_DOCUMENT PASSAGE:_
****

There are more than half a million Pagans in the U-S, part of an earth-based spiritual movement spanning thousands of years. To some, witchcraft may still mean magic spells and black cats, but Pagan religions are growing, and so is tolerance for their followers. This Samhain I joined members of a Pagan circle to discuss their religion in the most unexpected of places.
LISA VENBRUX: You think you know what it's like to be a pagan? Think again.
JUSTIN FISHER: I spent 3 ½ years in combat arms and served in Bosnia, Kosovo, and Kuwait. I've been shot at, and I've shot, and I've served my country.
LV: Justin Fisher spent five years in the U.S. Army. He describes himself as an eclectic druid. That's one of many kinds of paganism in the us military, including Wicca, Asatru, Druidism, and Goddess Worship. "Eclectic" pagans combine beliefs from various traditions. Irene Grastorf is the lead singer of the Pagan band Revel Moon, and a former marine.
IRENE GRASTOFF (BACKGROUND, SINGING): 'Flag draped coffins in the ground/ and soldiers, sailors ducking rounds/ east and west at last can tell/ who will be first to enter hell.'
LV: Grastorf describes how many people react to religions they don't understand.

****

_EXERCISE DETAILS:_ List every place where Justin Fisher says he served, according to the radio transcript on Pagans.

_DATASET EXCERPTS:_
****

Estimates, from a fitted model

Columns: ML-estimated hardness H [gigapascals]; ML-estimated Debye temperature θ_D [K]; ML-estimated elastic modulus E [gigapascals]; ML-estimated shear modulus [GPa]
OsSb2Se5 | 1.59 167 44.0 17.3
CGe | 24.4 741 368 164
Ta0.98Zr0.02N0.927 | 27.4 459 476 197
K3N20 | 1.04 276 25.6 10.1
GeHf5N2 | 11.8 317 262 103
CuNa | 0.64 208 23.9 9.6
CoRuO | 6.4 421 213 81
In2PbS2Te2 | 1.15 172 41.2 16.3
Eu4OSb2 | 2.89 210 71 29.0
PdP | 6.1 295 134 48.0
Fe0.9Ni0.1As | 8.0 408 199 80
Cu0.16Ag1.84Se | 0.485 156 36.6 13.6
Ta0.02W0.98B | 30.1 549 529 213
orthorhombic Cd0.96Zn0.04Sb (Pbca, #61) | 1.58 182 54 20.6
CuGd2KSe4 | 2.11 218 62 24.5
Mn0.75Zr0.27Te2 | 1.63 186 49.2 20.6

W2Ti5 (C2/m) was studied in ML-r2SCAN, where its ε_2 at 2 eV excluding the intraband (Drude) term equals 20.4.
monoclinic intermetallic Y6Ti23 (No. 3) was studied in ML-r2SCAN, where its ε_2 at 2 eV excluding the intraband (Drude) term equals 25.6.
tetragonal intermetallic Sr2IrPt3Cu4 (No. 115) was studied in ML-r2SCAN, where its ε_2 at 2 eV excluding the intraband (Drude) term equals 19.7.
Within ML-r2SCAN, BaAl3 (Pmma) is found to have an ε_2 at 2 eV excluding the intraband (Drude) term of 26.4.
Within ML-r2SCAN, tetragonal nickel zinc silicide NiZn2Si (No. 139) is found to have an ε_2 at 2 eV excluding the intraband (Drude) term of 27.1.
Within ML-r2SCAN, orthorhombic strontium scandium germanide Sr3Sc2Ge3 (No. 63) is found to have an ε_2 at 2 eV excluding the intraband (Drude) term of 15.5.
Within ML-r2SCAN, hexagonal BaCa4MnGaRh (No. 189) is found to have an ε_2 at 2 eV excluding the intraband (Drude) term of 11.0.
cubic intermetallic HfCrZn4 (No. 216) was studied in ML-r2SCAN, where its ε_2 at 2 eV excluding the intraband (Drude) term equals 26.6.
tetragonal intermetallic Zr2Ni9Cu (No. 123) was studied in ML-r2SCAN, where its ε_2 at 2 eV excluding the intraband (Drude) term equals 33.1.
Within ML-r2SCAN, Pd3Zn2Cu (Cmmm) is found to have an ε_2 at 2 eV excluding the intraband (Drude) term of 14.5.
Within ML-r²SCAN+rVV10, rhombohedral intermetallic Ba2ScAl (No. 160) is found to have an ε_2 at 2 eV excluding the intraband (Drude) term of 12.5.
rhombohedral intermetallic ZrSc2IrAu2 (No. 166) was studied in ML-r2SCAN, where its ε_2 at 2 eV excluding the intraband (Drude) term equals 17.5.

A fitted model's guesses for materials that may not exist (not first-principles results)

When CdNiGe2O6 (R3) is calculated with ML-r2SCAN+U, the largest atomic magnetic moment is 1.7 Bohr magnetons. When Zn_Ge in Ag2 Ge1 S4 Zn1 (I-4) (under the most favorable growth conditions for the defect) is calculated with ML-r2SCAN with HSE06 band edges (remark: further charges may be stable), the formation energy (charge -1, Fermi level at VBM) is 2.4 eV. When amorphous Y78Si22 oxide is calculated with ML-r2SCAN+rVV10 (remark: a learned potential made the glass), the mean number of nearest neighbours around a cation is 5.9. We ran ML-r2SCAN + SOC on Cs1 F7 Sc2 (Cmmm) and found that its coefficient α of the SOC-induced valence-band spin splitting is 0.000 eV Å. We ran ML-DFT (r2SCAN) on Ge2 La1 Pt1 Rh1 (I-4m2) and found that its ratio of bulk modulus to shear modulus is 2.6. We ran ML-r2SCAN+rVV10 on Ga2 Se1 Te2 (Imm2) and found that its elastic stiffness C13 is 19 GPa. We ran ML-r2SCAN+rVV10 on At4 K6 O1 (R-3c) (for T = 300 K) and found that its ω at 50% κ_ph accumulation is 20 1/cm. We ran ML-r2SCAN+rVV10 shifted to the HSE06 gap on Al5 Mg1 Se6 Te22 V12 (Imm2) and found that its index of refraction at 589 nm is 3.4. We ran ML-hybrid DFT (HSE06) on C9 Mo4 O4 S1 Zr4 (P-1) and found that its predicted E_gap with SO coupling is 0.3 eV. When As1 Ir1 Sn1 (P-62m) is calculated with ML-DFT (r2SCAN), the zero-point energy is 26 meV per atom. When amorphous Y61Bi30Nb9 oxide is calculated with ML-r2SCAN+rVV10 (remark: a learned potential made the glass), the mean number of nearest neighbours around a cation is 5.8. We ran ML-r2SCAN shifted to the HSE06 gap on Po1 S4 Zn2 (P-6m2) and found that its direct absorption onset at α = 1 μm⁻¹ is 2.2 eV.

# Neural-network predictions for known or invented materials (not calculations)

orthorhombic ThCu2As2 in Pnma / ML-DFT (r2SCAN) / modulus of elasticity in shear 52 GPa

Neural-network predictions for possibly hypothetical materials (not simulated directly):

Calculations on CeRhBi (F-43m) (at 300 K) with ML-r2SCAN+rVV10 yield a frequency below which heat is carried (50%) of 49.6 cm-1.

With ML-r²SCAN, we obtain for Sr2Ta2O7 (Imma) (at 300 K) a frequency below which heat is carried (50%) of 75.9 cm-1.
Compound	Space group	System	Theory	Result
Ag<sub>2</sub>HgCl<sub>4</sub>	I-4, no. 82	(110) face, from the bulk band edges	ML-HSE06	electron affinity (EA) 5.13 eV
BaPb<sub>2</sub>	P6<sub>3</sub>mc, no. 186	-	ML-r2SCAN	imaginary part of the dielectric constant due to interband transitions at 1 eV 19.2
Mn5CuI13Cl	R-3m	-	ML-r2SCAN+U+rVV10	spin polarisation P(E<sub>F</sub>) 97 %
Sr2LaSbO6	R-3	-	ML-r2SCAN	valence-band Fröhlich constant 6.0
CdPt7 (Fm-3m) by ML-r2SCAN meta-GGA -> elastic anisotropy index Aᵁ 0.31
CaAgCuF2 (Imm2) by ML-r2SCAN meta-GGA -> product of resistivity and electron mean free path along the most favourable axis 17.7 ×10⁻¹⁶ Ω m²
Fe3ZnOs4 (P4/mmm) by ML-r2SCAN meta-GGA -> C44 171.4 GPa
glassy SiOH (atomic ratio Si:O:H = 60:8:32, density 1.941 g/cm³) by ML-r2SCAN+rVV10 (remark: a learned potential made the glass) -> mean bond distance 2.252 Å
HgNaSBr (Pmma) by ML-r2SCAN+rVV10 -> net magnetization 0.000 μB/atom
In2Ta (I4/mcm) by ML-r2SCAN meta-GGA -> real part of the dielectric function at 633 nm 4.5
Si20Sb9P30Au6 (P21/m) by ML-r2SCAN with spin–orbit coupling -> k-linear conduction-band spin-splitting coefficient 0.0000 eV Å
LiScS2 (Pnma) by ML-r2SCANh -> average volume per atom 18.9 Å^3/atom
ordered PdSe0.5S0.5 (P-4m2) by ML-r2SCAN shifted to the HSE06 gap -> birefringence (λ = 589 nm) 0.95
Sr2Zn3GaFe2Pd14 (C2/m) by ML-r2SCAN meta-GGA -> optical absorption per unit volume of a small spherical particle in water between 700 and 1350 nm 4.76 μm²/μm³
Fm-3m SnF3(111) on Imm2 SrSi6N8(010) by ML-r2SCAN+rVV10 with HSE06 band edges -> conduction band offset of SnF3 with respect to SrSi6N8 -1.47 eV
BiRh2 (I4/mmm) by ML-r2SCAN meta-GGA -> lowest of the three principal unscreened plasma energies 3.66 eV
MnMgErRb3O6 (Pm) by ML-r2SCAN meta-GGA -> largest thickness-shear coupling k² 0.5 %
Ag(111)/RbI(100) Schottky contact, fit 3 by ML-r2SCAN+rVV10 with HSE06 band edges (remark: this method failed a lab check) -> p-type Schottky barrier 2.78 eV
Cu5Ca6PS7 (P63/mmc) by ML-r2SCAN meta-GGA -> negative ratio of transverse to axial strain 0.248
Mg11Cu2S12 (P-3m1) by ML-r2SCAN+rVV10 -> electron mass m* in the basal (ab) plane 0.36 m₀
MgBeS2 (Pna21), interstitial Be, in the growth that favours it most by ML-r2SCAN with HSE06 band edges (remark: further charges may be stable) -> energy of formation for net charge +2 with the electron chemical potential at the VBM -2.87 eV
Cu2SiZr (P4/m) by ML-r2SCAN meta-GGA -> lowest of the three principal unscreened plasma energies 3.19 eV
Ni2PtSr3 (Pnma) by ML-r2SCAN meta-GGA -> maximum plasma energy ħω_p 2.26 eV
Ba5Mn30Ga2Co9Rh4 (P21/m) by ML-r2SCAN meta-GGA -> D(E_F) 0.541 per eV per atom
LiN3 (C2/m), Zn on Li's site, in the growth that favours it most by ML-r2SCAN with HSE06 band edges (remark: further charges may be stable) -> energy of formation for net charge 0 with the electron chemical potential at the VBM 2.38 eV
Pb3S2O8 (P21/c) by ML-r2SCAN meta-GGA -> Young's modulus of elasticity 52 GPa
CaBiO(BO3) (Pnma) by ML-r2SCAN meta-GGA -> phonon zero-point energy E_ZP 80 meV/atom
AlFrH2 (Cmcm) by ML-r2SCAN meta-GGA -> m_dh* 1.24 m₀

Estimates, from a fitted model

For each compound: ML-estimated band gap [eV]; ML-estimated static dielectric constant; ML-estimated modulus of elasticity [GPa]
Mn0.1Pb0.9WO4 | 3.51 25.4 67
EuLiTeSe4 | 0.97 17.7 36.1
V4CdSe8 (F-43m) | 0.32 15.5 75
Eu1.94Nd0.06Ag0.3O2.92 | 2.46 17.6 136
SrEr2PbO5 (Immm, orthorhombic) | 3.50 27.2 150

****

_WORKED SOLUTION:_ Bosnia, Kosovo, and Kuwait